Yes, you can do a lot of backend things in Javascript. There is a lot of frameworks and application that runs Javascript as a backend, all with different pros and cons.
If you are looking for real-time web apps, then Node. js might be the best choice for Back-end development as it has all the above features which is very great in delivering excellent performance. It is built on a single-threaded, non-blocking event loop, Google V8 engine and low-level API.
Many games use UDP, because they don't care about lost packets and don't care about packets arriving in order (they only care about the latest data, delivered with as little overhead as possible), so, no, WebSockets are not a possible solution (WS only uses TCP).
1 - is impossible. You don't know exactly how long a message will take to arrive on a client and no measurement you take will necessarily be applicable to the next message you send. The best you can do is an approximation, but you always need to assume that people will see EITHER slightly different things OR the same things at slightly different times. I'd recommend just sending the current state to everybody and using interpolation/extrapolation to smooth out the gameplay, so that everybody sees the game a few milliseconds in the past, with the delay varying both between players and over time. In general this is rarely a big problem. If you really want to buffer up some past states on the server you can interpolate between them and send different old data to different people in an attempt to sync what they see, but combined with the client side simulation and the jitter in transmission times you'll still see some differences across machines.

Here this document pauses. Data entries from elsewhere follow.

Machine-learning estimates for materials that may not exist.

ML-r2SCAN+rVV10 with HSE06 band edges run on Fe(110) contact to 1L-GaSe (remark: this method failed a lab check) finished: electron barrier = 0.8 eV
ML-r2SCAN+rVV10 with HSE06 band edges run on monolayer PbI2 on Cu(111) (remark: this method failed a lab check) finished: electron barrier = -0.1 eV
ML-r2SCAN+rVV10 with HSE06 band edges run on Ga(010) contact to 1L-InSe (remark: this method failed a lab check) finished: electron barrier = 0.3 eV
ML-r2SCAN+rVV10 with HSE06 band edges run on Bi(01-12) contact to 1L-MoSe2 (remark: this method failed a lab check) finished: electron barrier = 0.6 eV
ML-r2SCAN+rVV10 with HSE06 band edges run on Rh(111) contact to 1L-GaSe (remark: this method failed a lab check) finished: electron barrier = 1.1 eV
ML-r2SCAN+rVV10 with HSE06 band edges run on TiC(100) contact to 1L-ZrNCl (remark: this method failed a lab check) finished: electron barrier = 0.2 eV
ML-r2SCAN+rVV10 with HSE06 band edges run on monolayer MoS2 on TiSe2 (remark: this method failed a lab check) finished: electron barrier = 1.2 eV
ML-r2SCAN+rVV10 with HSE06 band edges run on Au(110) contact to 1L-α-In2Se3 (octahedral In down) (remark: this method failed a lab check) finished: electron barrier = -0.5 eV
ML-r2SCAN+rVV10 with HSE06 band edges run on ZrC(100) contact to 1L-MoSSe (S side down) (remark: this method failed a lab check) finished: electron barrier = 0.1 eV
ML-r2SCAN+rVV10 with HSE06 band edges run on PtTe contact to 1L-WSSe (Se side down) (remark: this method failed a lab check) finished: electron barrier = 1.4 eV
ML-r2SCAN+rVV10 with HSE06 band edges run on NbSe2 contact to 1L-HfSe2 (remark: this method failed a lab check) finished: electron barrier = 0.9 eV
ML-r2SCAN+rVV10 with HSE06 band edges run on Os(10-10) contact to 1L-WSSe (Se side down) (remark: this method failed a lab check) finished: electron barrier = 1.0 eV
ML-r2SCAN+rVV10 with HSE06 band edges run on Ti(10-11) contact to 1L-PdSe2 (remark: this method failed a lab check) finished: electron barrier = 1.2 eV
ML-r2SCAN+rVV10 with HSE06 band edges run on monolayer TiS3 on Al(111) (remark: this method failed a lab check) finished: electron barrier = 0.2 eV
ML-r2SCAN+rVV10 with HSE06 band edges run on Mo(111) contact to 1L-WSi2N4 (remark: this method failed a lab check) finished: electron barrier = 0.3 eV
ML-r2SCAN+rVV10 with HSE06 band edges run on Ga(010) contact to 1L-Bi2Se3 (remark: this method failed a lab check) finished: electron barrier = -0.8 eV
ML-r2SCAN+rVV10 with HSE06 band edges run on CuZn(110) contact to 1L-SnSe (remark: this method failed a lab check) finished: electron barrier = 0.8 eV
ML-r2SCAN+rVV10 with HSE06 band edges run on monolayer WSe2 on TaS2 (remark: this method failed a lab check) finished: electron barrier = 1.9 eV
ML-r2SCAN+rVV10 with HSE06 band edges run on NbC(100) contact to 1L-BiOBr (remark: this method failed a lab check) finished: electron barrier = -0.6 eV
ML-r2SCAN+rVV10 with HSE06 band edges run on PdTe2 contact to 1L-ZrS2 (remark: this method failed a lab check) finished: electron barrier = 0.3 eV
ML-r2SCAN+rVV10 with HSE06 band edges run on Mg(0001) contact to 1L-antimonene (remark: this method failed a lab check) finished: electron barrier = 0.7 eV
ML-r2SCAN+rVV10 with HSE06 band edges run on Rh(110) contact to 1L-WSSe (S side down) (remark: this method failed a lab check) finished: electron barrier = 0.8 eV
ML-r2SCAN+rVV10 with HSE06 band edges run on monolayer WSi2N4 on IrTe2 (remark: this method failed a lab check) finished: electron barrier = 2.0 eV
ML-r2SCAN+rVV10 with HSE06 band edges run on Sn(101) contact to 1L-α-In2Se3 (tetrahedral In down) (remark: this method failed a lab check) finished: electron barrier = 0.3 eV
ML-r2SCAN+rVV10 with HSE06 band edges run on Sb(0001) contact to 1L-BiOI (remark: this method failed a lab check) finished: electron barrier = -0.3 eV
ML-r2SCAN+rVV10 with HSE06 band edges run on TaN(100) contact to 1L-MoSi2N4 (remark: this method failed a lab check) finished: electron barrier = -0.1 eV
ML-r2SCAN+rVV10 with HSE06 band edges run on monolayer HfS2 on Zn(10-10) (remark: this method failed a lab check) finished: electron barrier = 0.3 eV
ML-r2SCAN+rVV10 with HSE06 band edges run on monolayer ZrS3 on TaS2 (remark: this method failed a lab check) finished: electron barrier = 1.4 eV
ML-r2SCAN+rVV10 with HSE06 band edges run on WSi2(110) contact to 1L-PdSe2 (remark: this method failed a lab check) finished: electron barrier = 0.9 eV
ML-r2SCAN+rVV10 with HSE06 band edges run on Ta2Se contact to 1L-SnSe (remark: this method failed a lab check) finished: electron barrier = 0.6 eV
ML-r2SCAN+rVV10 with HSE06 band edges run on NiTe2 contact to 1L-Bi2Se3 (remark: this method failed a lab check) finished: electron barrier = -0.6 eV
ML-r2SCAN+rVV10 with HSE06 band edges run on Pd(100) contact to 1L-α-In2Se3 (octahedral In down) (remark: this method failed a lab check) finished: electron barrier = -0.2 eV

2 - the typical way is to run the simulation on the server, and send regular (small) state updates to clients. Clients typically run their own simulations and have a way to blend between their own predicted/interpolated state and the authoritative state that the server is sending them. All decisions other than user input should be made server-side. Ultimately the way you blend these is just a tradeoff between a smooth appearance and an accurate state so it's a cosmetic decision you'll have to make.

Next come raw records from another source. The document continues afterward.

Q: What does ML-r2SCAN meta-GGA give for CdAg2SnS4 (P-42m, #111)?
A: The average lattice thermal conductivity κL at 300 K without isotope scattering (Boltzmann transport equation, r2SCAN) is 0.8 W/(m·K).

Q: What does ML-r2SCAN meta-GGA give for Ga2Ge2O7 (P21/m, #11)?
A: The average lattice thermal conductivity κL at 300 K without isotope scattering (Boltzmann transport equation, r2SCAN) is 8 W/(m·K).

Q: What does ML-r²SCAN+rVV10 give for germanium(II) sulfide (GeS) (P63/mmc, #194)?
A: The average lattice thermal conductivity κL at 300 K without isotope scattering (Boltzmann transport equation, r2SCAN) is 8 W/(m·K).

Q: What does ML-r2SCAN meta-GGA give for Y2Mg4Sb2S3O9 (R3, #146) (at T = 300 K)?
A: The lattice thermal conductivity κ_pure of isotopically pure material is 5 W/(m·K).

Task: estimate the ML-r2SCAN meta-GGA result for Ac3Al5O12 (Ia-3d, #230).
Answer: average lattice thermal conductivity κL at 300 K without isotope scattering (Boltzmann transport equation, r2SCAN) 7 W/(m·K)

Task: estimate the ML-r²SCAN+rVV10 result for kesterite Ag2ZnSnTe4.
Answer: average lattice thermal conductivity κL at 300 K without isotope scattering (Boltzmann transport equation, r2SCAN) 1.5 W/(m·K)

Task: estimate the ML-r2SCAN meta-GGA result for Sc2SrSe5 (Pbam, #55) (at T = 300 K).
Answer: lattice thermal conductivity κ_pure of isotopically pure material 1.6 W/(m·K)

Task: estimate the ML-r2SCAN meta-GGA result for lithium tetrafluoroberyllate (Li2BeF4) (Fd-3m, #227) (at T = 300 K).
Answer: lattice thermal conductivity κ_pure of isotopically pure material 5 W/(m·K)

Q: What does ML-r²SCAN+U give for manganic phosphate (MnPO4) (C2/c, #15) (at T = 300 K)?
A: The lattice thermal conductivity κ_pure of isotopically pure material is 10 W/(m·K).

Q: What does ML-r2SCAN meta-GGA give for In4GeSb2Se (I-42m, #121)?
A: The average lattice thermal conductivity κL at 300 K without isotope scattering (Boltzmann transport equation, r2SCAN) is 6 W/(m·K).

Task: estimate the ML-r²SCAN+rVV10 result for ZnBe3Se4 (P-43m) (temperature: 300).
Answer: average lattice thermal conductivity κL at 300 K without isotope scattering (Boltzmann transport equation, r2SCAN) 36 W/(m·K)

Q: What does ML-r2SCAN meta-GGA give for Zn3GaFe2Bi3O12 (Cm, #8) (temperature: 300)?
A: The average lattice thermal conductivity κL at 300 K without isotope scattering (Boltzmann transport equation, r2SCAN) is 2.9 W/(m·K).

Task: estimate the ML-r2SCAN meta-GGA result for Sr2O(CN2) (Pnma, #62) (at T = 300 K).
Answer: lattice thermal conductivity κ_pure of isotopically pure material 3.0 W/(m·K)

Task: estimate the ML-r2SCAN meta-GGA result for BaTiSi2O7 (P4/mbm, #127) (at T = 300 K).
Answer: lattice thermal conductivity κ_pure of isotopically pure material 4 W/(m·K)

Task: estimate the ML-r²SCAN+U result for Li4MnV3(PO4)4 (Pm) (at 300 K).
Answer: lattice thermal conductivity κ_pure of isotopically pure material 3 W/(m·K)

Task: estimate the ML-r2SCAN meta-GGA result for Ba2OTe (P4/nmm, #129).
Answer: average lattice thermal conductivity κL at 300 K without isotope scattering (Boltzmann transport equation, r2SCAN) 2.7 W/(m·K)

Q: What does ML-r²SCAN+rVV10 give for HfMoO2S2 (C2/c, #15) (temperature: 300)?
A: The average lattice thermal conductivity κL at 300 K without isotope scattering (Boltzmann transport equation, r2SCAN) is 22 W/(m·K).

Q: What does ML-r²SCAN+rVV10 give for Rb2Se2S (Cmc21, #36) (at T = 300 K)?
A: The lattice thermal conductivity κ_pure of isotopically pure material is 0.7 W/(m·K).

Task: estimate the ML-r2SCAN meta-GGA result for Ba2SrIn6F24 (C2/m, #12) (at T = 300 K).
Answer: lattice thermal conductivity κ_pure of isotopically pure material 1.4 W/(m·K)

Q: What does ML-r²SCAN+U give for Ac2La2Fe4O11 (Cc) (at 300 K)?
A: The lattice thermal conductivity κ_pure of isotopically pure material is 2.0 W/(m·K).

Task: estimate the ML-r2SCAN meta-GGA result for CsLi6SiO6 (P-1, #2) (at T = 300 K).
Answer: lattice thermal conductivity κ_pure of isotopically pure material 2.8 W/(m·K)

Q: What does ML-r²SCAN+rVV10 give for Gd6Al2SiS14 (P3, #143) (at T = 300 K)?
A: The lattice thermal conductivity κ_pure of isotopically pure material is 1.8 W/(m·K).

Task: estimate the ML-r2SCAN meta-GGA result for Zn3CdHg4Te8 (C2/c, #15).
Answer: average lattice thermal conductivity κL at 300 K without isotope scattering (Boltzmann transport equation, r2SCAN) 0.6 W/(m·K)

Task: estimate the ML-r²SCAN+U result for V5CrO13 (P4/n, #85) (at T = 300 K).
Answer: lattice thermal conductivity κ_pure of isotopically pure material 5 W/(m·K)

3 - your client should typically translate a keypress to a logical action. Your server doesn't care about keys. Send that logical action to the server and it can broadcast it to other clients if they need it. Generally though you wouldn't need to do anything here - any relevant change caused by the action will typically just change the game state, and thus will get sent out in the normal broadcast of that state.
This one is very hard to do, and I can see lots of problems with syncing to 'the slowest'. Can you loosen this up so the clients could be 'eventually consistent'?
Sounds good.
I would send short action events from front ends to backend, have the backend modify game state and publish game state modification events back to the clients, with much attention to only sending the necessary events out to the right subscribers. At this point you can discard any events that don't seem to match or that seem like fakes/hacks.
The best way is to keep track of all objects in only one place, namely the server. Everyone will see the information from the servers one travel time later than it "actually happens" and people's commands will take one travel to register on the server. There really is no way around this. For some applications it can be practical to simulate your own movement right away without waiting for a server response but this will undoubtedly lead to a nightmare with the timing programming and people will typically see each other "lagging around". Collision detection is all but impossible.
The net effect of this is that there will be a sluggishness from when you enter your commands until you see them actually happening but hopefully people will learn to cope with this and try to input their commands slightly earlier to compensate. With slow connections fast-paced realtime games is just impossible.